*EXERCISE DESCRIPTION:* Whatever the records hold, copy it exactly and completely.

==== RECORDS PROVIDED ====

Calculated properties

Compound, Space group, System, Functional, Result, observed
tetragonal indium bismuthide (InBi), "I4₁md, no. 109", -, r2SCAN, magnetic moment per atom 0.00 Bohr magnetons per atom, -
monoclinic Sc₂ZrS₅, "C2/m, no. 12", -, "a learned potential, at 300 K with vibrations, on a structure that the potential relaxed and DFT didn't", "finite-temperature volume V at 300 K (MLIP, vibrations included) 21.81 Å3/atom", -
tetragonal ZrSnS, "P4/nmm, no. 129", -, "r2SCAN+rVV10, with independent particles", "imaginary part of the film's refractive index at 193 nm 2.72; n (film, λ = 193 nm) 1.59; film thickness required to reach an optical density of 3 at 193 nm 39 nm", -
rhombohedral ordered BeSe₀.₈S₀.₂, "R3m, no. 160", -, r2SCAN+rVV10, ΔHf -0.99 eV atom⁻¹, -
MgHf6N8, Fm-3m, -, "r2SCAN, for the best-conducting or the mean polarisation", photon energy at which the interband ε2 reaches 1 for the best-conducting or the mean polarization 2.63 eV; lowest plasmon resonance energy (max-conductivity or avg. polarization) 1.85 eV, -
orthorhombic Ac₂Si₂O₇, "Pnma, no. 62", -, HSE06, computed smallest valence-to-conduction band separation at the same k-point 6.33 eV; computed energy gap including spin-orbit interaction 6.33 eV, -
KCa3N12, P6/mmm, -, r2SCAN, current spin polarisation (positive for majority spin) 0.00 %; smallest unscreened plasma frequency for any polarisation direction 2.00 eV; intraband plasma frequency maximised over crystal directions 2.23 eV; product of bulk resistivity and electron mean free path 25.4 10⁻¹⁶ Ω m²; product of bulk resistivity and mean free path along the most favourable axis 24.0 10⁻¹⁶ Ω m²; highest ρλ among the transport axes 26.1 10⁻¹⁶ Ω m², -
rhombohedral LaGdAl₂O₆(11-20), "R32, no. 155", -, r2SCAN, surface energy 1.54 J/m^2, -
monoclinic Ta₅Se₈, "C2/m, no. 12", -, r2SCAN+rVV10, ρ 9.02 g/cm^3; formation energy ΔEcp relative to the most competing phases 56 meV atom⁻¹; atomisation energy per atom 5.72 eV atom⁻¹; electronic DOS g(EF) 0.36 per eV per atom, -
monoclinic Ti₂NiSi₂, "C2/m, no. 12", -, r2SCAN, K0 171 GPa, -
orthorhombic SnGeTeSe, "Pmn2₁, no. 31", -, r2SCAN+rVV10, ΔHf -0.23 eV atom⁻¹, -
monoclinic VWO₄, "P2/c, no. 13", "double counting: following, bands: r2scan, kelvin: 600, wavelength: 633", r2SCAN+DMFT at 600 K with no U on the anions, solar-weighted absorptance of the 200-nm-thick insulator film from dynamical mean-field theory 39 %, -
Sr4Dy4AgCu2AuTe6Se6, Pm, -, r2SCAN+rVV10, volume 27.0 Å3/atom, -
rock-salt manganese(II) sulfide, -, -, r2SCAN+rVV10, largest local moment 4.28 μ_B; μ_0M_s 0.00 T; ferromagnetic stabilization energy relative to the lowest competing magnetic order -122 meV per magnetic atom, "ordered moment = 5 μB (α, for Mn, low temperature, neutron diffraction)"
LiN2, R-3m, -, r2SCAN, ρ(300 K) 29.4 uOhm cm, -
Rh3PbSn2, P-62m, -, r2SCAN, magnetic moment per atom 0.00 Bohr magnetons per atom, -
tetragonal Cu₇Be₆, "I4/mmm, no. 139", -, r2SCAN, "λ × mean-squared phonon energy from r2SCAN (SOC correction included, if any) 451 meV²; logarithmically averaged phonon energy ħω_log 27.6 meV", -
cubic LiCuS, "F-43m, no. 216", -, r2SCAN+D4, volume 13.9 Å3/atom, -
Co7Pt, P-6m2, -, r2SCAN, ΔHf -0.01 eV atom⁻¹, -
trigonal SrBi₂O₆, "P-31m, no. 162", -, r2SCAN+rVV10, volume 15.8 Å3/atom, volume = 15.77 Å³/atom (diffraction)
BaTeO3, R3c, -, r2SCAN, "maximum thickness-mode coupling k_t² for longitudinal bulk acoustic waves 7.8 %; maximum longitudinal piezoelectric strain coefficient 27.5 pC/N; piezoelectric coefficient e33 along the direction of its maximum 0.85 C m⁻²; maximum effective transverse piezoelectric coefficient e31,f 1.22 C m⁻²; maximum longitudinal piezoelectric voltage coefficient 172.3 mV m/N; maximum piezoelectric energy-harvesting FOM (e31,f)²/(ε_0ε_r) 11.7 GPa", -
tetragonal W₃B₄, "P-4m2, no. 115", -, r2SCAN, K0 347 GPa, -
tetragonal HfGa₂Al(221), "P4/mmm, no. 123", -, r2SCAN, work function Φ 4.21 eV, -
hexagonal RbBaSnNbO₆, "P6₃mc, no. 186", -, r2SCAN, computed bandgap 3.29 eV, -
hexagonal ordered Ga₀.₂₅Al₀.₇₅, "P6₃/mmc, no. 194", spin-orbit: if heavy, r2SCAN, "logarithmically averaged phonon energy ħω_log 18.1 meV; clean-limit λL (r2SCAN, SOC-corrected where applicable) 23 nm; intrinsic coherence length ξ0 (r²SCAN, SOC-corrected where applicable) 697 nm; relative spread of the superconducting gap over the Fermi surface (r2SCAN, with any SOC correction) 39 %; λ × mean-squared phonon energy from r2SCAN (SOC correction included, if any) 310 meV²", -
rhombohedral CrZrV₂O₆, "R3, no. 146", -, r2SCAN, K0 203 GPa, -
trigonal In₂GaSiS₃, "P-3m1, no. 164", -, r2SCAN with independent particles and HSE06's gap, polarization anisotropy of the absorption onset 1.63 eV; ε∞ (IPA) 7.23; photovoltaic efficiency limit for an absorber thickness of 500 nm 23.3 %; abs. coeff. (589 nm) 1.46 per μm, -
GeSe2S8O18F6, P-1, -, r2SCAN+D4, shear modulus 7 GPa; Young modulus 17 GPa, -
rhombohedral ordered Hf₀.₅Zr₀.₅C, "R-3m, no. 166", -, "r2SCAN, from the Fermi surface", mean plasma frequency 3.48 eV, -
orthorhombic NaCaTmS₃, "Imm2, no. 44", temperature: 300, HSE06, "lattice thermal conductivity along the c axis at 300 K (BTE, HSE06) 3.21 W/(m·K)", -
tetragonal SiTe₄, "P-4, no. 81", -, r2SCAN+rVV10, volume 34.2 Å3/atom, -
orthorhombic RbWSbO₆(100), "Ima2, no. 46", -, r2SCAN, E_vac − E_VBM 5.97 eV, -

====

*WRITTEN RESPONSE:*
Calculated properties

Compound, Space group, System, Functional, Result, observed
tetragonal indium bismuthide (InBi), "I4₁md, no. 109", -, r2SCAN, magnetic moment per atom 0.00 Bohr magnetons per atom, -
monoclinic Sc₂ZrS₅, "C2/m, no. 12", -, "a learned potential, at 300 K with vibrations, on a structure that the potential relaxed and DFT didn't", "finite-temperature volume V at 300 K (MLIP, vibrations included) 21.81 Å3/atom", -
tetragonal ZrSnS, "P4/nmm, no. 129", -, "r2SCAN+rVV10, with independent particles", "imaginary part of the film's refractive index at 193 nm 2.72; n (film, λ = 193 nm) 1.59; film thickness required to reach an optical density of 3 at 193 nm 39 nm", -
rhombohedral ordered BeSe₀.₈S₀.₂, "R3m, no. 160", -, r2SCAN+rVV10, ΔHf -0.99 eV atom⁻¹, -
MgHf6N8, Fm-3m, -, "r2SCAN, for the best-conducting or the mean polarisation", photon energy at which the interband ε2 reaches 1 for the best-conducting or the mean polarization 2.63 eV; lowest plasmon resonance energy (max-conductivity or avg. polarization) 1.85 eV, -
orthorhombic Ac₂Si₂O₇, "Pnma, no. 62", -, HSE06, computed smallest valence-to-conduction band separation at the same k-point 6.33 eV; computed energy gap including spin-orbit interaction 6.33 eV, -
KCa3N12, P6/mmm, -, r2SCAN, current spin polarisation (positive for majority spin) 0.00 %; smallest unscreened plasma frequency for any polarisation direction 2.00 eV; intraband plasma frequency maximised over crystal directions 2.23 eV; product of bulk resistivity and electron mean free path 25.4 10⁻¹⁶ Ω m²; product of bulk resistivity and mean free path along the most favourable axis 24.0 10⁻¹⁶ Ω m²; highest ρλ among the transport axes 26.1 10⁻¹⁶ Ω m², -
rhombohedral LaGdAl₂O₆(11-20), "R32, no. 155", -, r2SCAN, surface energy 1.54 J/m^2, -
monoclinic Ta₅Se₈, "C2/m, no. 12", -, r2SCAN+rVV10, ρ 9.02 g/cm^3; formation energy ΔEcp relative to the most competing phases 56 meV atom⁻¹; atomisation energy per atom 5.72 eV atom⁻¹; electronic DOS g(EF) 0.36 per eV per atom, -
monoclinic Ti₂NiSi₂, "C2/m, no. 12", -, r2SCAN, K0 171 GPa, -
orthorhombic SnGeTeSe, "Pmn2₁, no. 31", -, r2SCAN+rVV10, ΔHf -0.23 eV atom⁻¹, -
monoclinic VWO₄, "P2/c, no. 13", "double counting: following, bands: r2scan, kelvin: 600, wavelength: 633", r2SCAN+DMFT at 600 K with no U on the anions, solar-weighted absorptance of the 200-nm-thick insulator film from dynamical mean-field theory 39 %, -
Sr4Dy4AgCu2AuTe6Se6, Pm, -, r2SCAN+rVV10, volume 27.0 Å3/atom, -
rock-salt manganese(II) sulfide, -, -, r2SCAN+rVV10, largest local moment 4.28 μ_B; μ_0M_s 0.00 T; ferromagnetic stabilization energy relative to the lowest competing magnetic order -122 meV per magnetic atom, "ordered moment = 5 μB (α, for Mn, low temperature, neutron diffraction)"
LiN2, R-3m, -, r2SCAN, ρ(300 K) 29.4 uOhm cm, -
Rh3PbSn2, P-62m, -, r2SCAN, magnetic moment per atom 0.00 Bohr magnetons per atom, -
tetragonal Cu₇Be₆, "I4/mmm, no. 139", -, r2SCAN, "λ × mean-squared phonon energy from r2SCAN (SOC correction included, if any) 451 meV²; logarithmically averaged phonon energy ħω_log 27.6 meV", -
cubic LiCuS, "F-43m, no. 216", -, r2SCAN+D4, volume 13.9 Å3/atom, -
Co7Pt, P-6m2, -, r2SCAN, ΔHf -0.01 eV atom⁻¹, -
trigonal SrBi₂O₆, "P-31m, no. 162", -, r2SCAN+rVV10, volume 15.8 Å3/atom, volume = 15.77 Å³/atom (diffraction)
BaTeO3, R3c, -, r2SCAN, "maximum thickness-mode coupling k_t² for longitudinal bulk acoustic waves 7.8 %; maximum longitudinal piezoelectric strain coefficient 27.5 pC/N; piezoelectric coefficient e33 along the direction of its maximum 0.85 C m⁻²; maximum effective transverse piezoelectric coefficient e31,f 1.22 C m⁻²; maximum longitudinal piezoelectric voltage coefficient 172.3 mV m/N; maximum piezoelectric energy-harvesting FOM (e31,f)²/(ε_0ε_r) 11.7 GPa", -
tetragonal W₃B₄, "P-4m2, no. 115", -, r2SCAN, K0 347 GPa, -
tetragonal HfGa₂Al(221), "P4/mmm, no. 123", -, r2SCAN, work function Φ 4.21 eV, -
hexagonal RbBaSnNbO₆, "P6₃mc, no. 186", -, r2SCAN, computed bandgap 3.29 eV, -
hexagonal ordered Ga₀.₂₅Al₀.₇₅, "P6₃/mmc, no. 194", spin-orbit: if heavy, r2SCAN, "logarithmically averaged phonon energy ħω_log 18.1 meV; clean-limit λL (r2SCAN, SOC-corrected where applicable) 23 nm; intrinsic coherence length ξ0 (r²SCAN, SOC-corrected where applicable) 697 nm; relative spread of the superconducting gap over the Fermi surface (r2SCAN, with any SOC correction) 39 %; λ × mean-squared phonon energy from r2SCAN (SOC correction included, if any) 310 meV²", -
rhombohedral CrZrV₂O₆, "R3, no. 146", -, r2SCAN, K0 203 GPa, -
trigonal In₂GaSiS₃, "P-3m1, no. 164", -, r2SCAN with independent particles and HSE06's gap, polarization anisotropy of the absorption onset 1.63 eV; ε∞ (IPA) 7.23; photovoltaic efficiency limit for an absorber thickness of 500 nm 23.3 %; abs. coeff. (589 nm) 1.46 per μm, -
GeSe2S8O18F6, P-1, -, r2SCAN+D4, shear modulus 7 GPa; Young modulus 17 GPa, -
rhombohedral ordered Hf₀.₅Zr₀.₅C, "R-3m, no. 166", -, "r2SCAN, from the Fermi surface", mean plasma frequency 3.48 eV, -
orthorhombic NaCaTmS₃, "Imm2, no. 44", temperature: 300, HSE06, "lattice thermal conductivity along the c axis at 300 K (BTE, HSE06) 3.21 W/(m·K)", -
tetragonal SiTe₄, "P-4, no. 81", -, r2SCAN+rVV10, volume 34.2 Å3/atom, -
orthorhombic RbWSbO₆(100), "Ima2, no. 46", -, r2SCAN, E_vac − E_VBM 5.97 eV, -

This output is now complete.